Most readers have their favorite genre, be it romance or mystery or sci fi or…whatever. But I think most of us have crossed the line at some point and found a book we absolutely love in a genre we never read. For example, I read a lot of non-fiction and mystery as a kid, but my father put me onto a fantasy series (the MYTH books by Robert Asprin). The writing was so amazing, and the stories so vivid and amusing that it led me to read other fantasy stories. None of which I cared for.
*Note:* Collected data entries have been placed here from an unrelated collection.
First-principles data

Q: What does r2SCAN+D3(BJ) give for C14H8Te2 [P21/c]?
A: The electron effective mass is 1.80 mₑ.

Task: estimate the DFT (PBEsol) result for intermetallic Be8CoIrAl2 [P-4m2] (external pressure of 3 GPa) (remark: doubtful).
Answer: electron effective mass 0.37 mₑ

Q: What does HSE06 hybrid DFT give for Cs2CoSeSF [Cm] (+2% uniaxial deformation along [11-20]) (remark: doubtful)?
A: The electron effective mass is 0.76 mₑ.

Task: estimate the DFT (PBEsol) result for LiHg2InSe2S2 [P-4] ((001)-plane biaxial strain: +1%).
Answer: electron effective mass 0.09 mₑ

Q: What does vdW-DF give for NbF5 (niobium(V) fluoride) [P4/n] (external pressure of 1.5 GPa)?
A: The electron effective mass is 3.30 mₑ.

Q: What does DFT (PBEsol) give for CaIn2SiO6 [Cc] (-3.6% biaxial strain in the (001) plane, other dimensions held)?
A: The electron effective mass is 0.34 mₑ.

Q: What does DFT-LDA give for a nanosheet of GeSb2Te4 (GST-124)?
A: The electron effective mass is 0.09 mₑ.

Q: What does DFT (PBEsol) give for InAl3As2P2 [P3m1] (-1.5% uniaxial deformation along [11-20])?
A: The electron effective mass is 0.36 mₑ.

Task: estimate the DFT (PBEsol) result for lead manganese cadmium fluoride (PbMnCdF6) [P312].
Answer: electron effective mass 0.65 mₑ

Task: estimate the SCAN+rVV10 result for silver aluminum titanium selenide (AgAlTiSe4) [I-4] (at the lattice parameters of AgAlSnSe4).
Answer: electron effective mass 1.02 mₑ

Q: What does r2SCAN+D3(BJ) give for Hf4SnS6Se4 [P3m1] (external pressure of 0.5 GPa)?
A: The electron effective mass is 0.53 mₑ.

Q: What does HSE06+D3 give for N [Immm] (at 4.5 GPa)?
A: The electron effective mass is 1.34 mₑ.

Task: estimate the GLLB-SC result for calcium magnesium selenide (CaMg5Se6) [C2/m] ((100)-plane biaxial strain: +1.6%).
Answer: electron effective mass 0.39 mₑ

Task: estimate the rVV10 result for C6H8N10O10 [P-1] ((001)-plane biaxial strain: -0.5%).
Answer: electron effective mass 4.11 mₑ

Task: estimate the BEEF-vdW result for lithium hafnium nitride (LiHf2N3) [P-3m1].
Answer: electron effective mass 0.66 mₑ

Q: What does DFT (PBEsol) give for cesium lithium indium chloride (Cs2LiInCl6) [Fm-3m]?
A: The electron effective mass is 0.48 mₑ.

Task: estimate the r2SCAN+D4 result for Al5Sb3Se3 [Pmm2] (+0.8% uniaxial deformation along [010]).
Answer: electron effective mass 0.25 mₑ

Task: estimate the AM05 result for LaLuO3 (lanthanum lutetium oxide) [P3m1].
Answer: electron effective mass 1.10 mₑ

Q: What does TASK give for InSeI (indium selenide iodide) [P3m1] (at the lattice parameters of InSeBr)?
A: The electron effective mass is 0.41 mₑ.

Task: estimate the GLLB-SC result for CdP2 [Pna21] (at 2 GPa).
Answer: electron effective mass 0.53 mₑ

Task: estimate the DFT (PBEsol) result for Zn3Se2Te [I-4m2] (+1% uniaxial deformation along [100]).
Answer: electron effective mass 0.08 mₑ

Task: estimate the rVV10 result for C18H16O4S2 [P2_1/c] (external pressure of 2 GPa) (remark: doubtful).
Answer: electron effective mass 6.71 mₑ

Q: What does LMBJ give for CaSnO3 [R-3] (+2.25% shear strain between [0001] and [1-100])?
A: The electron effective mass is 0.54 mₑ.

Q: What does rSCAN give for Si [C2/m] (+3.6% biaxial strain in the (010) plane, other dimensions held)?
A: The electron effective mass is 0.27 mₑ.
In the lab, unstrained Si (phase not stated) shows an electron mass of 0.19 m_e (light electrons (smaller of two masses)).

Q: What does mBJ give for Sc2Se2Te [Immm] ((001)-plane biaxial strain: +0.5%)?
A: The electron effective mass is 0.78 mₑ.

Q: What does GAM give for CsMg3ZnPAs2 [Pmm2] ((010)-plane biaxial strain: -1%)?
A: The electron effective mass is 0.22 mₑ.

Task: estimate the DFT (PBEsol) result for silver hafnium fluoride (Ag3HfF7) [Cm] (uniaxial strain ∥ [100]: +2.4%, transverse dimensions constant).
Answer: electron effective mass 0.65 mₑ

Task: estimate the DFT (PBEsol) result for TiZrO4 [C2/m] (remark: doubtful).
Answer: electron effective mass 3.57 mₑ

Q: What does AM05 give for CaC2 [I4/mmm] (+4.5% biaxial strain in the (001) plane)?
A: The electron effective mass is 0.46 mₑ.

Q: What does HSEsol+SOC give for zirconium platinum nickel germanide (Zr3Pt2NiGe3) [P3m1] (at the lattice parameters of Ti3Pt2NiGe3)?
A: The electron effective mass is 0.95 mₑ.

Q: What does HSE06 hybrid DFT give for cesium tantalum selenide (Cs3TaSe4) [I-42m]?
A: The electron effective mass is 0.86 mₑ.

Q: What does r2SCAN meta-GGA give for potassium lithium hafnium sulfide (K2Li2HfS4) [C2/m] (shear strain of +1.12% between the [010] and [001] directions) (remark: doubtful)?
A: The electron effective mass is 0.55 mₑ.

Computed values

With optPBE-vdW, we obtain for Sc7Ni2Te2 (Imm2) (remark: doubtful: it includes the strain energy of another functional's geometry) a ΔH_f of -0.65 eV per atom.
With GGA-PBEsol, we obtain for CoHf2N2 (I4/mmm) a unit-cell parameter a of 3.125 angstrom, a c-axis lattice parameter of 11.60 angstrom, a mass density of 13.02 g/cm^3 and a mean NN distance of 2.029 angstrom.
Calculations on MnPt3 (P63/mmc) (on the lattice of MnFe3) with PET-OMat-S (machine-learned potential) yield a G_H of 304.4 GPa, a Hill-averaged Young's modulus of 838.1 GPa, an elastic tensor component C11 of 1567 GPa, an elastic tensor component C12 of 989.3 GPa, an elastic tensor component C13 of 833.8 GPa and an elastic tensor component C33 of 1752 GPa.
Calculations on Re4Se3Te5 (Cm) with r2SCAN+rVV10 yield a density of states within about 0.4 eV of the Fermi energy of 0.317 states/eV per atom.
Calculations on a two-dimensional (2D) nanosheet of MgSSeSn (+0.75% in-plane biaxial strain) with GGA-PBEsol (remark: doubtful) yield an electron affinity χ of 4.32 eV.
With HSE, we obtain for cubic antiperovskite Ca3GeO (Pm-3m) an E_onset (α = 10 μm⁻¹) of 1.552 eV, a R(589 nm) of 34.26 %, a RI at 589 nm of 3.461, an imaginary refractive index (589 nm) of 1.075, a RI at 193 nm of 0.880 and an imaginary refractive index (193 nm) of 1.436.
Calculations on Al5Co2Ti (I4/mmm) with GGA-PBEsol (remark: without LO-TO splitting) yield a highest-frequency Γ mode without LO–TO splitting of 391 cm^-1.
Calculations on O3SiZn (Pnma) with r2SCAN+D3(BJ) yield a theoretical direct gap E_g,dir of 4.596 eV.
Calculations on AlB3Sb4 (Amm2) with DFT-LDA yield a V/N of 20.1 A^3/atom.
Measurements on WNi4 (I4/m) find a = 5.73 Å (tI10). Calculations on WNi4 (I4/m) with r²SCAN yield a unit-cell parameter a of 5.688 angstrom, a c-axis lattice parameter of 3.518 angstrom, a mass density of 12.21 g/cm^3, a mean NN distance of 2.510 angstrom, a smallest first-neighbour distance of nickel of 2.507 angstrom and a longest Ni–X distance (X = first-shell neighbor) of 2.552 angstrom.
Calculations on C8H8N2O2 (C2/c) with evGW0@PBEsol yield a theoretical band gap E_g of 4.71 eV.
With Stillinger-Weber (force field), we obtain for SSeTe2Zn4 (P-4m2) a G_H of 32.82 GPa, a Hill-averaged Young's modulus of 86.87 GPa, an elastic tensor component C11 of 142.2 GPa, an elastic tensor component C12 of 52.81 GPa, an elastic tensor component C13 of 62.54 GPa and an elastic tensor component C33 of 103.2 GPa.
Calculations on CdNi2Y (P63/mmc) with PET-OMat-S (machine-learned potential) (remark: without LO-TO splitting) yield a highest-frequency Γ mode without LO–TO splitting of 191 cm^-1.
With r²SCAN, we obtain for BaLaO6Ti2 (P4/mmm) a V/N of 12.5 A^3/atom.
With MACE-MPA-0 (machine-learned potential), we obtain for CaGeC2O6 (R-3) a bulk elastic modulus of 73 GPa.
Calculations on Ga3Al2P4Sb (Imm2) (+4.5% biaxial strain in the (001) plane) with GFN1-xTB (tight binding) yield an elastic strain energy of 24.56 meV per atom and an average in-plane normal stress (+ tensile, − compressive) of 3.585 GPa.
With SevenNet-l3i5 (machine-learned potential), we obtain for NbRu (P4/nmm) an elastic tensor component C44 of 49.19 GPa, a Poisson's ratio (Hill) of 0.407, an aggregate compressional wave velocity V_P of 5.160 km/s, a transverse acoustic velocity v_T in polycrystalline form of 2.040 km/s and a Debye characteristic temperature from elastic data of 271.8 K.
Calculations on NiSn5U (P4/mmm) with HSE yield a density of states within about 0.2 eV of the Fermi energy of 0.451 states/eV per atom, a spin polarisation of the electronic states near the Fermi level of 10.23 % and a maximum site-projected spin moment of 2.521 Bohr magnetons.
Calculations on MoCr4Ga (F-43m) with PET-OMat-S (machine-learned potential) (remark: without LO-TO splitting) yield a highest-frequency Γ mode without LO–TO splitting of 392 cm^-1.
Calculations on Au3Nb5 (P4/mmm) with PBEsol+DMFT yield a largest screened d-shell local moment in the paramagnetic phase of 0.124 Bohr magnetons, a largest instantaneous d-shell magnetic moment of 1.753 Bohr magnetons and a mass enhancement m*/m of 1.105.
With GGA-PBEsol, we obtain for Pd2Si2U (I4/mmm) a net magnetization of 0.00 μB/atom.
With MS-B86bl, we obtain for Al3BGaP5 (R3m) (+1% (10-10) biaxial strain) a theoretical direct gap E_g,dir of 1.401 eV.
With r²SCAN, we obtain for AlBGa3Sb5 (R3m) (+2% (0001) biaxial strain) a density of states within about 0.2 eV of the Fermi energy of 0.044 states/eV per atom, an elastic strain energy of 8.389 meV per atom and an average in-plane normal stress (+ tensile, − compressive) of 2.403 GPa.
With SevenNet-0 (machine-learned potential), we obtain for AlCo2Ir2Ti2Zn (P-4m2) a ΔH_f of -0.71 eV per atom.
Calculations on AsGa5InSb5 (P3m1) with HSE yield a theoretical band gap E_g of 0.61 eV.
With r²SCAN, we obtain for RbCdInI4Br2 (C2) (+0.75% biaxial strain in the (001) plane) an elastic strain energy of 0.346 meV per atom and an average in-plane normal stress (+ tensile, − compressive) of 0.197 GPa.
Calculations on CdHgS4Zn2 (I-4) (cell parameters taken from CdZn2HgSe4) with sX-LDA yield a theoretical band gap E_g of 1.33 eV.
When H6NaO6P (P212121) at ambient pressure is measured, the refractive index is 1.4629 (at 589 nm). Calculations on H6NaO6P (P212121) (at a pressure of 2.5 GPa) with GGA-PBEsol yield a lowest zone-center optical phonon frequency (negative if imaginary) of 65.53 cm^-1, an ε_∞ (isotropic average) of 2.359 and an orientationally averaged refractive index in the long-wavelength limit of 1.536.
Calculations on As2La2SSc4 (Cm) (-1.6% (001) biaxial strain) with GGA-PBEsol yield a density of states within about 0.2 eV of the Fermi energy of 0.933 states/eV per atom, an elastic strain energy of 4.162 meV per atom and an average in-plane normal stress (+ tensile, − compressive) of -1.829 GPa.
With LAK, we obtain for ScMn2B6 (Immm) (on the lattice of YMn2B6) a theoretical band gap E_g of 0.00 eV.
With r²SCAN, we obtain for Ba5Sn (P4/mmm) a mass density of 3.908 g/cm^3, a mean NN distance of 3.989 angstrom, a unit-cell parameter a of 4.370 angstrom and a ⟨d_NN⟩ (Sn site, 8-fold coordination) of 3.607 angstrom.
With vdW-DF2, we obtain for BiGeTe2Zr2 (P-4m2) a ΔH_f of -0.43 eV per atom.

I’m in the midst of this phenomenon right now, but it’s as a TV viewer. True Blood. I’m not too keen on vampire stories, and Twilight makes me yawn. Yes, I know that’s sacrilege.  But it’s true – I’m just not that into vampires, sparkling or not. Shapeshiters? Meh. But True Blood? I am tuning in every week, just for the sheer talent of their writing staff, who can take Sookie and Bill and all their crazy buddies, put them in impossible situations, and still get them out of it believably. Well, believably for a world where there are vampires and shapeshifters, anyway. (There’s a new shapeshifter book coming out soon, by the way, that has maybe just changed my mind about shapeshifting books, but I digress.)

Some could argue that it’s less about the writing and more about the story. (WARNING: more sacrilege to come) J.K. Rowling is a perfect example of this. Some people can tolerate her waffling along for hundreds of unnecessary pages each book and breaking the rules of her own world (Harry and the thestrals? Anyone?), but I lose patience with her. But still, I forge through the dreck because the stories are amazing! I come out of a Harry Potter book wondering why there isn’t really a Hogwarts and why can’t I go there?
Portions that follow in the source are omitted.